The 28-year-old Yoka’s stellar amateur run included a berth at the 2012 London Olympics and gold medals at the 2015 World Championships and 2010 Youth Olympic Games. Before his triumph in Rio, he’d already defeated the likes of former heavyweight world champion Joseph Parker and current undefeated prospects Joe Joyce and Ivan Dychko. At the Rio Olympics, he defeated Croatian standout Filip Hrgović in the semifinals and edged Joyce in the gold medal match.

As a professional, Yoka (8-0, 7 KOs) made his debut in June 2017 with a second-round stoppage over the previously undefeated Travis Clark. Apart from a decision win over Jonathan Rice in his second outing, Yoka has stopped every foe, including durable Englishman David “White Rhino” Allen and former European champion Alexander Dimitrenko. He made his 2020 debut Sept. 25 and stopped former world title challenger Johann Duhaupas in one round.

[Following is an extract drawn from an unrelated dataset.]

Estimated by a model fitted to DFT

ML-predicted HSE06 gives the +3 state of interstitial La in wurtzite BeO a kinetic barrier to long-range diffusion of 2.58 eV.
ML-estimated r2SCAN gives Te(O) diffusing via V(O) with charge +2 in Al2O3 (corundum) a migration barrier of 3.1 eV.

Hammer (25-6, 15 KOs) has fought many of the leading heavyweight names during his 12-year career, falling short against Tyson Fury, Luis Ortiz and Alexander Povetkin. He’s notched myriad upset victories, including a highlight-reel knockout over David Price and a 2016 split decision over Erkan Teper for the WBO European belt. In March 2019, he went the 10-round distance against Ortiz and has not been stopped since Fury forced him to retire on his stool after eight rounds in their February 2015 clash.